Exercise instructions —
Reproduce the entries below exactly, but only from the line containing "Hf 4.763 3.836 0.935" to the line containing "Hf 9.56 6.372 1.886", inclusive.

Working data —
▶

Relaxed point defects in Hf4ON (P21/c)

Each is one defect in a periodic cell, named by the atoms that it adds and removes. Nearby atoms may have rearranged, and its site needn't be the most stable one. Unless it was free, the lattice is the bulk crystal's, which may come from another functional.

One Hf vacancy (Hf47N12O12), relaxed in r2SCAN:
71
Lattice="0 10.1924 0 9.578 0 5.6299 19.1573 0 0.0002" pbc="T T T"
N 3.184 0.004 0.007
O 12.781 0.003 0.005
O 19.153 0.014 0.006
N 3.188 5.088 0.005
O 6.364 5.118 0.01
N 9.602 5.114 0.008
O 12.78 5.089 0.005
Hf 1.611 3.8 0.931
Hf 4.763 3.836 0.935
Hf 11.158 3.839 0.929
Hf 14.396 3.808 0.933
Hf 17.545 3.843 0.887
Hf 8.004 3.905 0.945
Hf 1.612 8.906 0.938
Hf 4.748 8.927 0.946
Hf 14.398 8.907 0.943
Hf 17.539 8.937 0.926
Hf 8.007 8.952 0.91
Hf 11.196 8.917 0.954
Hf 9.608 1.247 1.841
Hf 6.364 1.277 1.859
Hf 12.831 1.292 1.914
Hf 15.99 1.279 1.859
Hf 19.137 1.306 1.87
Hf 22.297 1.262 1.902
Hf 6.412 6.4 1.893
Hf 9.56 6.372 1.886
Hf 12.811 6.387 1.903
Hf 15.952 6.355 1.891
Hf 19.179 6.386 1.902
Hf 22.321 6.357 1.89
N 7.985 2.532 2.688
O 4.786 2.538 2.807
O 11.18 2.538 2.801
O 17.569 2.599 2.764
O 11.183 7.643 2.827
O 23.938 7.646 2.822
N 7.985 7.662 2.809
N 14.383 7.651 2.825
O 17.561 7.652 2.81
N 20.747 7.651 2.822
N 14.444 2.517 2.862
N 20.668 2.51 2.876
Hf 6.4 3.824 3.725
Hf 9.562 3.796 3.709
Hf 22.304 3.793 3.743
Hf 6.404 8.935 3.74
Hf 9.557 8.906 3.732
Hf 22.325 8.898 3.748
Hf 12.812 3.823 3.754
Hf 15.985 3.812 3.754
Hf 19.135 3.843 3.764
Hf 12.796 8.924 3.761
Hf 15.95 8.896 3.779
Hf 19.169 8.933 3.791
Hf 7.963 1.288 4.644
Hf 11.191 1.263 4.707
Hf 23.98 1.264 4.708
Hf 11.2 6.348 4.711
Hf 23.968 6.35 4.71
Hf 14.356 6.383 4.704
Hf 17.586 6.367 4.704
Hf 20.732 6.382 4.701
Hf 27.121 6.384 4.702
Hf 20.736 1.249 4.758
Hf 14.349 1.261 4.754
N 25.552 0.014 5.629
O 9.578 5.093 5.618
N 25.544 5.095 5.615
O 15.908 10.14 5.602
N 19.195 10.143 5.611

Relaxed structures: NbRh

In NbRh, a fraction x of the Rh atoms was replaced by Co. Every composition used one cell of 12 atoms with 6 of these sites, and the atoms and the lattice relaxed.

Nb3CoRh2 (C2/m), relaxed in PBEsol (VASP):
{"group": "C2/m", "cell": {"a": 9.53, "b": 5.567, "c": 7.355, "beta": 114.36}, "sites": [["Co", "4i", 0.2134, 0.5, 0.6734], ["Nb", "4e", 0.25, 0.25, 0], ["Nb", "8j", 0.0505, 0.2514, 0.3437], ["Rh", "2a", 0, 0, 0], ["Rh", "2b", 0, 0.5, 0], ["Rh", "4i", 0.2128, 0, 0.6701]]}

Nb3Co2Rh (Cm), relaxed in PBEsol (VASP):
{"group": "Cm", "cell": {"a": 9.383, "b": 5.524, "c": 7.213, "beta": 114.04}, "sites": [["Co", "2a", 0.2119, 0.5, 0.6715], ["Co", "2a", 0.2129, 0, 0.6701], ["Co", "2a", 0.2871, 0, 0.3284], ["Co", "2a", 0.4981, 0, 0.0017], ["Nb", "4b", 0.0545, 0.2514, 0.3484], ["Nb", "4b", 0.2506, 0.2472, 0.99], ["Nb", "4b", 0.4447, 0.2446, 0.662], ["Rh", "2a", 0.0036, 0, 0.006], ["Rh", "2a", 0.2866, 0.5, 0.3215]]}

Nb6Co5Rh (C2/m), unstable to distortion according to a learned potential, relaxed in PBEsol (VASP):
{"group": "C2/m", "cell": {"a": 9.291, "b": 5.504, "c": 7.132, "beta": 113.61}, "sites": [["Co", "2b", 0, 0.5, 0], ["Co", "4i", 0.212, 0.5, 0.6736], ["Co", "4i", 0.2133, 0, 0.6774], ["Nb", "4e", 0.25, 0.25, 0], ["Nb", "8j", 0.0596, 0.2528, 0.3473], ["Rh", "2a", 0, 0, 0]]}

Relaxed point defects in TlS (I4/mcm)

Each is one defect in a periodic cell, named by the atoms that it adds and removes. Nearby atoms may have rearranged, and its site needn't be the most stable one. Unless it was free, the lattice is the bulk crystal's, which may come from another functional.

S in place of one Tl atom (S25Tl23, charge -5), loosely relaxed in r2SCAN+rVV10:
48
Lattice="7.7605 -7.7605 0 3.8803 -3.8803 10.2826 -3.8803 -11.6408 3.4275" pbc="T T T"
Tl 3.979 -7.711 1.797
Tl 0.06 -3.642 1.761
S 1.374 -13.187 3.102
S -1.576 -10.134 3.069
S 5.402 -14.04 3.288
S 2.46 -9.148 3.338
S 1.385 -5.177 3.393
S 6.412 -10.238 3.545
S 5.188 -6.474 3.654
S 2.756 -16.265 4.798
Tl 3.742 -12.307 5.081
Tl 7.741 -11.759 5.146
Tl 0.255 -11.326 5.09
Tl -0.609 -7.891 5.082
Tl 7.851 -7.894 5.099
Tl 4.138 -18.842 5.164
Tl 0.092 -15.158 5.156
Tl 3.748 -7.92 5.193
S 9.068 -10.364 6.843
S 6.384 -13.02 6.899
S 5.207 -9.222 6.859
S 2.503 -6.477 6.908
S -1.394 -13.003 6.98
S 5.548 -17.093 7.128
S 2.481 -14.002 7.121
S 1.656 -10.051 7.341
Tl 3.988 -15.567 8.35
Tl -0.029 -11.517 8.517
Tl 3.947 -3.997 8.517
Tl 7.86 -15.553 8.576
Tl 0.041 -15.373 8.555
Tl 3.774 -11.725 8.622
Tl 7.71 -11.589 8.633
Tl 3.891 -7.88 8.582
S 2.572 -16.88 10.134
S 5.254 -14.208 10.237
S 1.368 -12.959 10.202
S 5.266 -6.332 10.197
S 9.13 -12.94 10.306
S 6.467 -18.024 10.364
S 6.532 -10.157 10.394
S 2.605 -8.997 10.446
Tl 3.93 -19.301 11.879
Tl 3.825 -15.505 11.926
Tl 7.965 -19.361 12.02
Tl 7.715 -15.551 11.972
Tl 3.928 -11.528 11.959
S 6.33 -20.921 13.218

Relaxed structures from a DFT study of the aqueous cleavage of the Si-O bond of Si(OH)3-OCH3 (a cluster model of deposited SiO2) by HF with H3O⁺; 3 further explicit waters, its parts already together

They can include metastable forms and fragments. Learned potentials proposed many of the starting structures.

The reactants' complex (1 C, 1 F, 16 H, 8 O and 1 Si atoms, charge +1, singlet), relaxed in B3LYP-D4 in a continuum of water:
27
pbc="F F F"
C 0.429 2.718 0.924
O 0.611 1.651 -0.03
Si -0.319 1.418 -1.368
O 0.501 0.34 -2.306
O -1.764 0.764 -1.049
O -0.504 2.881 -2.052
F 2.247 -2.249 -0.071
O -0.647 -1.306 2.471
O 1.551 -0.416 1.33
O -1.681 -1.768 -0.036
O 0.374 -2.238 -1.569
H 0.57 3.691 0.432
H 1.185 2.59 1.71
H -0.575 2.668 1.37
H -2.468 -2.335 -0.042
H -1.816 -0.155 -0.683
H -1.116 3.002 -2.794
H 1.395 0.564 -2.612
H -1.131 -0.646 2.996
H -0.518 -2.064 3.065
H 0.43 -1.332 -1.986
H 1.888 -1.217 0.709
H 0.733 -0.742 1.821
H 1.246 0.347 0.751
H -1.4 -1.682 0.908
H 1.227 -2.294 -0.912
H -0.447 -2.189 -0.977

The products' complex (1 C, 1 F, 16 H, 8 O and 1 Si atoms, charge +1, singlet), relaxed in B3LYP-D4 in a continuum of water:
27
pbc="F F F"
C 2.772 1.27 0.476
O 1.57 0.495 0.378
Si -0.698 -1.408 -1.679
O -0.768 -2.023 -0.171
O -2.07 -0.615 -2.016
O 0.655 -0.554 -1.936
F -0.673 -2.625 -2.73
O -1.942 2.03 -1.302
O -2.002 -0.507 1.778
O 1.484 -2.052 1.329
O -0.708 1.528 0.968
H 3.621 0.709 0.057
H 2.98 1.529 1.526
H 2.62 2.189 -0.104
H 1.663 -0.368 0.852
H -2.111 0.344 -1.784
H 1.071 -0.099 -1.158
H 0.07 -2.151 0.346
H -1.718 -1.157 1.093
H -2.781 2.504 -1.178
H -1.443 2.553 -1.952
H -1.266 0.734 1.336
H -2.962 -0.416 1.674
H 2.219 -2.634 1.075
H 1.332 -2.224 2.272
H 0.224 1.157 0.753
H -1.143 1.791 0.096

An intermediate (1 C, 1 F, 16 H, 8 O and 1 Si atoms, charge +1, singlet), relaxed in B3LYP-D4 in a continuum of water:
27
pbc="F F F"
C 1.039 -1.135 1.47
O -0.006 -0.5 0.704
Si -1.449 -1.387 -0.235
O -1.707 0.153 -0.851
O -0.236 -2.296 -0.925
O -2.143 -1.829 1.196
F -2.682 -2.091 -1.127
O 1.765 -0.803 -2.128
O 0.379 1.339 -1.924
O 1.292 2.832 -0.076
O -0.454 1.841 1.814
H 0.64 -1.514 2.423
H 1.824 -0.391 1.658
H 1.44 -1.961 0.874
H -2.496 0.236 -1.408
H -0.545 -2.998 -1.519
H 0.773 1.971 -1.206
H 1.18 3.78 -0.248
H -1.718 -1.541 2.016
H 2.563 -0.797 -1.575
H 1.143 -1.427 -1.683
H 1.013 0.532 -2.029
H -0.468 0.95 -1.532
H -0.241 0.384 1.117
H 0.689 2.62 0.675
H -0.227 1.863 2.758
H -1.366 2.171 1.759
Relaxed structures: CaMgAu2

Films of CaMgAu2 with (110) faces were cut to different thicknesses. Each has the bulk's composition, and bare surfaces. The in-plane lattice was held at the bulk's, and all atoms relaxed.

The (110) surface of CaMgAu2 (P4/mmm), 4.8 Å film, relaxed in r2SCAN:
8
Lattice="6.9102 0 0 0 4.8642 0 0 0 15.415" pbc="T T F"
Ca 0 2.432 6.333
Mg 3.455 2.432 6.379
Au 1.951 0 6.741
Au 4.959 0 6.741
Au 1.951 2.432 8.674
Au 4.959 2.432 8.674
Mg 3.455 0 9.036
Ca 0 0 9.082

The (110) surface of CaMgAu2 (P4/mmm), 4.8 Å film, relaxed in PBEsol:
8
Lattice="6.8589 0 0 0 4.83 0 0 0 15.415" pbc="T T F"
Ca 0 2.415 6.344
Mg 3.429 2.415 6.339
Au 1.941 0 6.772
Au 4.918 0 6.772
Au 1.941 2.415 8.643
Au 4.918 2.415 8.643
Ca 0 0 9.071
Mg 3.429 0 9.076

The (110) surface of CaMgAu2 (P4/mmm), 7.2 Å film, relaxed in r2SCAN:
12
Lattice="6.9102 0 0 0 4.8642 0 0 0 17.83" pbc="T T F"
Ca 0 2.432 6.257
Au 1.986 0 6.608
Au 4.924 0 6.608
Mg 3.455 2.432 6.668
Ca 0 0 8.915
Mg 3.455 0 8.915
Au 1.811 2.432 8.915
Au 5.099 2.432 8.915
Au 1.986 0 11.222
Au 4.924 0 11.222
Mg 3.455 2.432 11.162
Ca 0 2.432 11.573

The (110) surface of CaMgAu2 (P4/mmm), 7.2 Å film, relaxed in PBEsol:
12
Lattice="6.8589 0 0 0 4.83 0 0 0 17.83" pbc="T T F"
Ca 0 2.415 6.289
Au 1.962 0 6.629
Au 4.897 0 6.629
Mg 3.429 2.415 6.645
Ca 0 0 8.915
Mg 3.429 0 8.915
Au 1.802 2.415 8.915
Au 5.057 2.415 8.915
Au 1.962 0 11.201
Au 4.897 0 11.201
Mg 3.429 2.415 11.185
Ca 0 2.415 11.541

The (110) surface of CaMgAu2 (P4/mmm), 9.7 Å film, relaxed in r2SCAN:
16
Lattice="6.9102 0 0 0 4.8642 0 0 0 20.2451" pbc="T T F"
Ca 0 2.432 6.239
Mg 3.455 2.432 6.479
Au 2.01 0 6.674
Au 4.9 0 6.674
Au 1.894 2.432 8.763
Au 5.016 2.432 8.763
Ca 0 0 8.903
Mg 3.455 0 9.109
Mg 3.455 2.432 11.136
Ca 0 2.432 11.342
Au 1.894 0 11.482
Au 5.016 0 11.482
Au 2.01 2.432 13.571
Au 4.9 2.432 13.571
Mg 3.455 0 13.766
Ca 0 0 14.006

The (110) surface of CaMgAu2 (P4/mmm), 9.7 Å film, relaxed in PBEsol:
16
Lattice="6.8589 0 0 0 4.83 0 0 0 20.2451" pbc="T T F"
Ca 0 2.415 6.27
Mg 3.429 2.415 6.43
Au 1.993 0 6.716
Au 4.866 0 6.716
Au 1.885 2.415 8.73
Au 4.974 2.415 8.73
Ca 0 0 8.93
Mg 3.429 0 9.13
Mg 3.429 2.415 11.115
Ca 0 2.415 11.315
Au 1.885 0 11.515
Au 4.974 0 11.515
Au 1.993 2.415 13.529
Au 4.866 2.415 13.529
Mg 3.429 0 13.815
Ca 0 0 13.975

The (110) surface of CaMgAu2 (P4/mmm), 12.1 Å film, relaxed in r2SCAN:
20
Lattice="6.9102 0 0 0 4.8642 0 0 0 22.6601" pbc="T T F"
Ca 0 2.432 6.241
Mg 3.455 2.432 6.538
Au 2.002 0 6.631
Au 4.908 0 6.631
Ca 0 0 8.853
Au 1.911 2.432 8.85
Au 4.999 2.432 8.85
Mg 3.455 0 9.021
Au 1.907 0 11.33
Au 5.003 0 11.33
Ca 0 2.432 11.33
Mg 3.455 2.432 11.33
Mg 3.455 0 13.64
Ca 0 0 13.807
Au 1.911 2.432 13.81
Au 4.999 2.432 13.81
Au 2.002 0 16.029
Au 4.908 0 16.029
Mg 3.455 2.432 16.122
Ca 0 2.432 16.419

The (110) surface of CaMgAu2 (P4/mmm), 12.1 Å film, relaxed in PBEsol:
20
Lattice="6.8589 0 0 0 4.83 0 0 0 22.6601" pbc="T T F"
Ca 0 2.415 6.29
Mg 3.429 2.415 6.515
Au 1.983 0 6.677
Au 4.876 0 6.677
Au 1.896 2.415 8.842
Au 4.963 2.415 8.842
Ca 0 0 8.881
Mg 3.429 0 9.038
Au 1.883 0 11.33
Au 4.976 0 11.33
Ca 0 2.415 11.33
Mg 3.429 2.415 11.33
Mg 3.429 0 13.622
Ca 0 0 13.779
Au 1.896 2.415 13.818
Au 4.963 2.415 13.818
Au 1.983 0 15.983
Au 4.876 0 15.983
Mg 3.429 2.415 16.145
Ca 0 2.415 16.37

Relaxed structures: SnO

The amount of N in SnO was varied, by putting it in place of one O atom in cells of 40, 16 and 8 atoms. In each cell the atoms and the lattice relaxed.

N substituting for O in SnO (P4/nmm), 5% N, relaxed in r2SCAN+D3(BJ) (our DFT code):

◀

Answer to this problem —
Hf 4.763 3.836 0.935
Hf 11.158 3.839 0.929
Hf 14.396 3.808 0.933
Hf 17.545 3.843 0.887
Hf 8.004 3.905 0.945
Hf 1.612 8.906 0.938
Hf 4.748 8.927 0.946
Hf 14.398 8.907 0.943
Hf 17.539 8.937 0.926
Hf 8.007 8.952 0.91
Hf 11.196 8.917 0.954
Hf 9.608 1.247 1.841
Hf 6.364 1.277 1.859
Hf 12.831 1.292 1.914
Hf 15.99 1.279 1.859
Hf 19.137 1.306 1.87
Hf 22.297 1.262 1.902
Hf 6.412 6.4 1.893
Hf 9.56 6.372 1.886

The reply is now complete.